Third, I contest Cong. Lee’s suggestion that the words “inner city” are code for “black.” Even if it were true, how are we to focus on the very real problems of the inner city if we cannot even mention the words? This reminds me of the kerfuffle about whether or not the word “thug” always implies a racial epithet. Maybe it does for some, but when I think of a “thug,” I think of the Godfather movies. In the past several days, I reviewed Molly Worthen’s book on evangelicalism and one of the fine points she made was that the invocation of a “Christian worldview” was, as often as not, used to end debate not to encourage it. I worry that too many on the left, armed with a hyper-sensitivity to what words may or may not have racial overtones, will use their sensitivity in a similar way, to shut down debate. Certainly, Congresswoman Lee said nothing to encourage her colleague to continue his effort to re-think anti-poverty programs. If one cannot talk about the particular problems of urban poverty without being accused of being a racist, it is hard to figure out how the debate will be furthered. Who does that help? Certainly not the urban poor.

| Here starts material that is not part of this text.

Calculated properties

Sc4PtCu3 intermetallic (P4/mmm, tetragonal) was studied in r²SCAN, where its Fermi-level density of states g(E_F) in the presence of SOC equals 0.64 per eV per atom and its cohesive energy including spin-orbit coupling equals 4.66 eV atom⁻¹. Within r2SCAN+rVV10, BaIn3Bi2 intermetallic (C2/m, monoclinic) is found to have a Fermi-level density of states g(E_F) in the presence of SOC of 0.51 per eV per atom. Within r²SCAN, UCr2Al20 (Fd-3m) is found to have a Fermi-level density of states g(E_F) in the presence of SOC of 0.45 per eV per atom. Within r²SCAN, CeTh2PuS4 (cerium thorium plutonium sulfide) (P2/m, monoclinic) is found to have a Fermi-level density of states g(E_F) in the presence of SOC of 0.85 per eV per atom. Sr2BeReN4 (strontium beryllium rhenium nitride) (P21/m, monoclinic) was studied in r²SCAN, where its Fermi-level density of states g(E_F) in the presence of SOC equals 0.24 per eV per atom. Within r²SCAN, V5WRu4 intermetallic (P4/mmm, tetragonal) is found to have a Fermi-level density of states g(E_F) in the presence of SOC of 0.87 per eV per atom and a cohesive energy including spin-orbit coupling of 5.80 eV atom⁻¹. SrAu5Al2 (Immm) was studied in r²SCAN, where its Fermi-level density of states g(E_F) in the presence of SOC equals 0.35 per eV per atom. K3MnPu2Se6 (potassium manganese plutonium selenide) (C2/m, monoclinic) was studied in r2SCAN+rVV10, where its Fermi-level density of states g(E_F) in the presence of SOC equals 0.42 per eV per atom. MnGaSn2S5 (Cmc21) was studied in r2SCAN+rVV10, where its Fermi-level density of states g(E_F) in the presence of SOC equals 0.06 per eV per atom. CaPt2AlSi (I-4m2) was studied in r²SCAN, where its Fermi-level density of states g(E_F) in the presence of SOC equals 0.43 per eV per atom and its cohesive energy including spin-orbit coupling equals 5.13 eV atom⁻¹. Sr4IrPd intermetallic (C2/c, monoclinic) was studied in r²SCAN, where its Fermi-level density of states g(E_F) in the presence of SOC equals 0.50 per eV per atom. Within r²SCAN, Ce3Ir2Cu2Si4 (Immm) is found to have a Fermi-level density of states g(E_F) in the presence of SOC of 0.75 per eV per atom. K2SnBi intermetallic (Pbcm, orthorhombic) was studied in r2SCAN+rVV10, where its Fermi-level density of states g(E_F) in the presence of SOC equals 0.16 per eV per atom. Y2TiPt3Ge4 (yttrium titanium platinum germanide) (P-4m2, tetragonal) was studied in r²SCAN, where its Fermi-level density of states g(E_F) in the presence of SOC equals 0.38 per eV per atom. ThCu5In intermetallic (Pnma, orthorhombic) was studied in r²SCAN, where its Fermi-level density of states g(E_F) in the presence of SOC equals 0.36 per eV per atom. MgHfPt intermetallic (P4/nmm, tetragonal) was studied in r²SCAN, where its Fermi-level density of states g(E_F) in the presence of SOC equals 0.56 per eV per atom and its cohesive energy including spin-orbit coupling equals 5.08 eV atom⁻¹. ordered AuSb0.5As0.5 (R-3m, rhombohedral) was studied in r²SCAN, where its Fermi-level density of states g(E_F) in the presence of SOC equals 0.44 per eV per atom. Mg2Rh3Sn intermetallic (Cmmm, orthorhombic) was studied in r²SCAN, where its Fermi-level density of states g(E_F) in the presence of SOC equals 0.26 per eV per atom. YTi2Ir2 (I4/mmm) was studied in r²SCAN, where its Fermi-level density of states g(E_F) in the presence of SOC equals 0.94 per eV per atom and its cohesive energy including spin-orbit coupling equals 6.14 eV atom⁻¹. Ni2RhIr2 intermetallic (P-3m1, trigonal) was studied in r²SCAN, where its Fermi-level density of states g(E_F) in the presence of SOC equals 1.11 per eV per atom and its cohesive energy including spin-orbit coupling equals 5.38 eV atom⁻¹. Within r²SCAN, YTa2Co9 intermetallic (R-3m, rhombohedral) is found to have a Fermi-level density of states g(E_F) in the presence of SOC of 1.13 per eV per atom and a cohesive energy including spin-orbit coupling of 5.13 eV atom⁻¹. Within r²SCAN, Ti2VSb (titanium vanadium antimonide) (Ama2, orthorhombic) is found to have a Fermi-level density of states g(E_F) in the presence of SOC of 1.02 per eV per atom. Within r²SCAN, NbAuIn2 intermetallic (P4/mmm, tetragonal) is found to have a Fermi-level density of states g(E_F) in the presence of SOC of 0.26 per eV per atom. Within r²SCAN, Pd6Ba2SbTe (C2/m, monoclinic) is found to have a Fermi-level density of states g(E_F) in the presence of SOC of 0.33 per eV per atom. CoIr2Se6 (cobalt iridium selenide) (Pnnm, orthorhombic) was studied in r²SCAN, where its Fermi-level density of states g(E_F) in the presence of SOC equals 0.50 per eV per atom. Zr2AuZn6 intermetallic (P-3m1, trigonal) was studied in r²SCAN, where its Fermi-level density of states g(E_F) in the presence of SOC equals 0.53 per eV per atom. Within r²SCAN, Hf2Al intermetallic (P63/mmc, hexagonal) is found to have a Fermi-level density of states g(E_F) in the presence of SOC of 0.78 per eV per atom and a cohesive energy including spin-orbit coupling of 5.52 eV atom⁻¹. MgMn4Sn6 (I-42m) was studied in r²SCAN, where its Fermi-level density of states g(E_F) in the presence of SOC equals 0.44 per eV per atom. WCoNi2 (I-4m2) was studied in r²SCAN, where its Fermi-level density of states g(E_F) in the presence of SOC equals 0.61 per eV per atom and its cohesive energy including spin-orbit coupling equals 5.32 eV atom⁻¹. Within r2SCAN+rVV10, Nb3Ir2Se10 (niobium iridium selenide) (P-1, triclinic) is found to have a Fermi-level density of states g(E_F) in the presence of SOC of 0.30 per eV per atom. Zr2Ir2Al intermetallic (Immm, orthorhombic) was studied in r²SCAN, where its Fermi-level density of states g(E_F) in the presence of SOC equals 0.69 per eV per atom and its cohesive energy including spin-orbit coupling equals 6.46 eV atom⁻¹. Within r²SCAN, Rb3AgPb2F9 (rubidium silver lead fluoride) (P-3m1, trigonal) is found to have a Fermi-level density of states g(E_F) in the presence of SOC of 0.17 per eV per atom.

Finally, I think it bears mentioning that Ryan is correct to identify poverty as a cultural problem, the solution to which will require not just a government program, but the engagement of civic and religious leaders. It is dishonest not to recognize the link between poverty and single motherhood, yet it is also morally obscene to heap scorn on single mothers. So, we must discern ways to walk about these issues, and the first step is to agree not to jump down each others’ throats when a certain word or phrase strikes us as having a racial overtone. Coincidentally, yesterday, I was in the green room at NPR, waiting to go on “Tell Me More,” to discuss Pope Francis. A woman was there for another segment on gentrification. I mentioned that in my neighborhood, the usual racial roles were reversed: Highly educated, affluent, black professionals are displacing working class white families, with a steady accompaniment of first or second generation Latino immigrants who have work ethics so strong, they will permit them to quickly move up the socio-economic scale.

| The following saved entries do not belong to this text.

Calculated properties

formula	symmetry	case	experiment	functional	remark	result
ordered In0.5GaAl0.5S3	R3, #146	-	-	PBEsol	-	volume 18.7 Å³/atom
beta-LiAl	Fd-3m	-2% biaxial strain in the (111) plane	-	PBE	without LO-TO splitting	top optical phonon 408 cm-1
GeSiCSn	R3m, #160	biaxially strained by +1.2% in the (10-10) plane	-	PBE	-	strain normal to the (10-10) plane -0.873 %
TaSi2	Fddd, #70	-	-	LDA	-	density of states within about 0.2 eV of the Fermi level 0.269 states/eV per atom
ordered Cd0.5Zn0.5S	P3m1, #156	ε_[11-20] = +1%, uniaxial	-	PBE	-	lattice constant a 4.004 Å; lattice constant c 6.616 Å; density 4.343 g/cm³; mean distance to the nearest neighbour 2.411 Å; shortest distance from Zn to its first shell of neighbours 2.351 Å; longest distance from Zn to its first shell of neighbours 2.431 Å
MoCo	P-6m2, #187	with the lattice vectors of MoRu	-	PBEsol	-	mean distance to the nearest neighbour 2.709 Å; mean distance from the Co site to its 12 nearest neighbours 2.724 Å
NiCu2Al2	R3m	-	-	SevenNet-l3i5 (machine-learned potential)	-	lowest optical phonon at the zone centre (negative if imaginary) 69.63 cm⁻¹
normal spinel MgAl2O4	-	-	volume 9.87 Å³/atom (diffraction)	PBEsol	-	volume 9.5 Å³/atom
ZrTa5C6	P-3m1, #164	-	-	PBE	-	density of states within about 0.4 eV of the Fermi level 0.303 states/eV per atom
CoNiGeSi	P21, #4	ε_[100] = -1.2%, uniaxial	-	PBE	-	longest distance from Co to its first shell of neighbours 2.904 Å; mean transverse strain 0.421 %
KLaAu4O8	I-4, #82	with the lattice vectors of RbLaAu4O8	-	HSE06@PBE	-	computed smallest direct gap 3.246 eV
ordered GaP0.4As0.4Sb0.2	Cm, #8	biaxially strained by -4.5% in the (001) plane	-	HSE06@PBE	-	computed smallest direct gap 1.157 eV
hcp Pb	P63/mmc	-	volume 29.31 Å³/atom (diffraction)	LDA	-	volume 28.8 Å³/atom
galena (PbS)	-	at 4 gigapascals	PbS (Fm-3m) at ambient pressure: volume 25.91 Å³/atom (150 K, diffraction)	PET-OMat-S (machine-learned potential)	-	volume 25.3 Å³/atom
TaWS2Se2	P-6m2, #187	-	-	r2SCAN	-	computed band gap 0.00 eV
PbMg5SeTe5	P3m1	-	-	PBE	-	density 4.131 g/cm³; mean distance to the nearest neighbour 2.786 Å; lattice constant a 4.571 Å; lattice constant c 23.23 Å; mean distance from the Mg site to its 4 nearest neighbours 2.784 Å
MgGeO2	P4mm, #99	-	-	LDA	-	mean electron mass 0.81 m_e
ordered AlSe0.75S0.25	P3m1, #156	-	-	PBE+D3	-	computed band gap 1.21 eV
K4HBr3	P4/mmm, #123	-	-	PBEsol	-	lattice constant a 4.562 Å; lattice constant c 12.74 Å; density 2.488 g/cm³; mean distance to the nearest neighbour 3.099 Å
Sr2MoCrO6	P4/mmm	-1% biaxial strain in the (001) plane	-	LDA	not the ground state	volume 11.3 Å³/atom
YTiO2S	P4/mmm	-	-	MACE-MPA-0 (machine-learned potential)	-	volume 14.6 Å³/atom
Be2ZnF6	C222, #21	biaxially strained by +0.8% in the (001) plane	-	PBEsol	-	mean electron mass 0.79 m_e
ordered Ga0.5Al0.5As	P3m1, #156	P3m1 ordering, 50% unlike pairs	-	SCAN	doubtful: it includes the strain energy of another functional's geometry	energy relative to the P3m1 order with 17% unlike pairs 1.523 meV/atom
Mg3Cd3S5Se	P3m1, #156	-	-	PBE	-	hole mass (harmonic mean over directions) 0.546 m_e; shear modulus (Hill average) 17.67 GPa; Young's modulus (Hill average) 47.69 GPa; elastic constant C11 78.08 GPa; elastic constant C12 43.80 GPa
SmNiFeSn2	I-4m2	at 2 GPa	-	PBEsol	-	change in volume -2.233 %
Sc2InN3	C2/m, #12	biaxially strained by -1.6% in the (001) plane	-	LDA	-	longest distance from N to its first shell of neighbours 2.378 Å; strain normal to the (001) plane 1.153 %
ZnV2O6	C2	at 5 GPa	ZnV2O6 (C2): optical gap 2.09 eV (from a Tauc plot for an indirect gap, at an unstated temperature, by diffuse reflectance, on a powder)	HSE06+D3(BJ)	-	computed band gap 3.52 eV
NdIrAuSi3	P-6m2, #187	-	-	MACE-MPA-0 (machine-learned potential)	-	volume 17.7 Å³/atom
WZ InAs	-	-	InAs (F-43m): bulk modulus 57.9 GPa (from measured elastic constants)	r2SCAN	-	bulk modulus 57 GPa
ordered Hf0.5Zr0.5O2	Pmmn, #59	biaxially strained by +0.75% in the (001) plane	-	PBEsol	doubtful	hole mass (harmonic mean over directions) 1.519 m_e
SrMg	Pm-3m, #221	-	-	SevenNet-l3i5 (machine-learned potential)	-	volume 36.8 Å³/atom
Cr2AgTe4	Fd-3m	-	-	vdW-DF-cx	-	net moment 0.78 μB/atom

Congresswoman Lee, and some of her Democratic colleagues, resist thinking about how culture affects poverty. They do not always feel comfortable talking about the importance of two-parent families. They complain about the quality of urban schools but also refuse to support vouchers for Catholic schools. They understandably support federal anti-poverty efforts but seem disinclined to think beyond the paradigm of a government policy as a cure or amelioration for poverty. They are as hidebound in their thinking as some conservative ideologues who think the poor are just lazy loafers, the “takers.”

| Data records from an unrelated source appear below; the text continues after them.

First-principles data

* hexagonal close-packed Ar: HSE06+D3 lattice parameter along the a axis 3.916 Å, c 6.397 Å, calculated density 1.562 g/cm^3, ⟨d_NN⟩ 3.916 Å, shortest Ar–neighbor distance in the first coordination shell 3.916 Å, longest Ar–X distance (X = first-shell neighbor) 3.917 Å; vs observed: a = 3.76, c = 6.141 Å (β, hP2, below 83.8 K); Ar (fcc, Fm-3m): density 1.77 g/cm³
* ZnHg2PbTe4 (Pmm2): HSE06 heat of formation -0.33 eV atom⁻¹
* PbSi4C3Ge2 (Cm): r2SCAN lowest zone-centre optic mode frequency (negative when imaginary) 79.83 cm^-1
* Ca2Ag (I4/mmm): LDA heat of formation -0.22 eV atom⁻¹
* EuCa2Zn2 (Cmmm): HSE06 cell volume per atom 32.2 Å^3/atom
* Zn3SeTe2 (I-4m2): PET-MAD-S 1.6+D3(BJ) (machine-learned potential) cell volume per atom 26.0 Å^3/atom
* ZrTiSi4 (Amm2): LAK near-Fermi-level density of states (DOS, window half-width ≈ 0.2 eV) 0.212 states/eV per atom
* RuW4Ta2 (R-3m): PET-OMat-S (machine-learned potential) lowest zone-centre optic mode frequency (negative when imaginary) 124.1 cm^-1
* AlCdRbBr6 (P312): DD-RSH-CAM calculated bandgap energy 6.25 eV
* MoP2 (Cmc21), +6.75% shear strain between [001] and [010]: r²SCAN+D3(BJ)-ATM calculated bandgap energy 0.00 eV; vs observed: unstrained MoP2 (orthorhombic Cmc21): band gap 0 eV (metallic, no gap)
* TiSc2Se4 (Cmmm): HISS calculated bandgap energy 0.00 eV
* Ag6IrSc (Fm-3m): PET-MAD-S 1.6 (machine-learned potential) cell volume per atom 17.0 Å^3/atom
* CdMg2O3 (P-3m1), -1.6% biaxial strain in the (10-10) plane: revM11 calculated E_g (direct) 9.843 eV
* Zn2Pt2YSr (P-3m1): BEEF-vdW (remark: without LO-TO splitting) maximum zone-center phonon frequency (no LO-TO splitting) 181 cm^-1
* InLu3S (Pm-3m): PBEsol ħω_p (directional average) 3.358 eV, direction-averaged resistivity scaling figure of merit (ρ_0λ) 22.18 10⁻¹⁶ Ω m², ν_H 0.266, v_L (polycrystal) 3.847 km/s, aggregate shear-wave velocity V_S 2.171 km/s, Debye temperature Θ_D from the average sound velocity 248.7 K
* GaAlIn2Se6 (P1), at 2 GPa: r2SCAN cell volume per atom 26.1 Å^3/atom
* Ge13C (I-4m2): GFN1-xTB (tight binding) cell volume per atom 22.5 Å^3/atom
* NiYP2 (I-4m2): WC cell volume per atom 16.3 Å^3/atom
* La2O3 (R-3c): r2SCAN heat of formation -3.71 eV atom⁻¹; vs observed: La2O3 (hexagonal, P-3m1): formation enthalpy -428.7 kcal/mol, or -3.718 eV/atom (298.15 K)
* Al3Ga2P3As2 (Imm2): GFN1-xTB (tight binding) (remark: without LO-TO splitting) maximum zone-center phonon frequency (no LO-TO splitting) 406 cm^-1
* AgInSrSe3 (Cmcm), on the lattice of SrYAgSe3: r2SCAN ⟨d_NN⟩ 2.745 Å, mean In-site bond distance (CN = 6) 2.872 Å
* AuK2Cl4 (P4/mmm): MACE-MPA-0 (machine-learned potential) Voigt–Reuss–Hill shear modulus 6.78 GPa, VRH Young's modulus 17.45 GPa, C11 32.85 GPa, C12 5.53 GPa, C13 6.49 GPa, C33 21.96 GPa
* Mg2ZnO3 (Cmcm): PET-OMat-S (machine-learned potential) cell volume per atom 11.5 Å^3/atom
* MnCr2 (Cmcm), -1.6% biaxial strain in the (010) plane: PBEsol (remark: without LO-TO splitting) maximum zone-center phonon frequency (no LO-TO splitting) 342 cm^-1
* CaC2-type BaO2: r2SCAN lattice parameter along the a axis 3.809 Å, calculated density 5.651 g/cm^3, ⟨d_NN⟩ 1.889 Å, shortest O–neighbor distance in the first coordination shell 1.492 Å, longest O–X distance (X = first-shell neighbor) 1.492 Å; vs observed: a = 3.816, c = 6.851 Å (C11, tetragonal), density 5.43 g/cm³ (tetragonal)
* Li3PTeSe3 (Cm): PBEsol aggregate shear-wave velocity V_S 1.346 km/s, Debye temperature Θ_D from the average sound velocity 157.6 K
* Sc3GaN4 (R-3m): LDA calculated E_g (direct) 1.475 eV
* Mg2SeTe (R3m), -1.2% biaxial strain in the (0001) plane: v2-sregTM calculated bandgap energy 2.11 eV
* SbSeI (P63mc): PET-OMat-S+D3(BJ) (machine-learned potential) cell volume per atom 31.9 Å^3/atom; vs observed: SbSeI (Pnma): volume 31.15 Å³/atom (diffraction)
* NiZnScMg (F-43m): HSE06 lowest zone-centre optic mode frequency (negative when imaginary) 88.90 cm^-1
* TiK2TeO6 (Fm-3m): SevenNet-0 (machine-learned potential) cell volume per atom 12.4 Å^3/atom
* CoTa2P (Amm2): SCAN+rVV10 (remark: doubtful: it includes the strain energy of another functional's geometry) heat of formation -0.59 eV atom⁻¹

My approach to poverty is simple: All hands on deck. But, that will require the professional chatterers to learn to give the benefit of the doubt to someone like Ryan when he says something that could be perceived as having a racial overtone. If Ryan chickens out in pursuing a genuine anti-poverty agenda, if he concludes that there is no role for the federal government, or if he thinks the market can cure the problem of poverty, I shall be the first to denounce him as a fraud. But, reading his comments, I found nothing racist in them and think the blowback is misplaced and, what is more, likely to prevent Ryan from moving towards a place we want him to be: Creating, within the bosom of the Republican Party, a concern for the poor.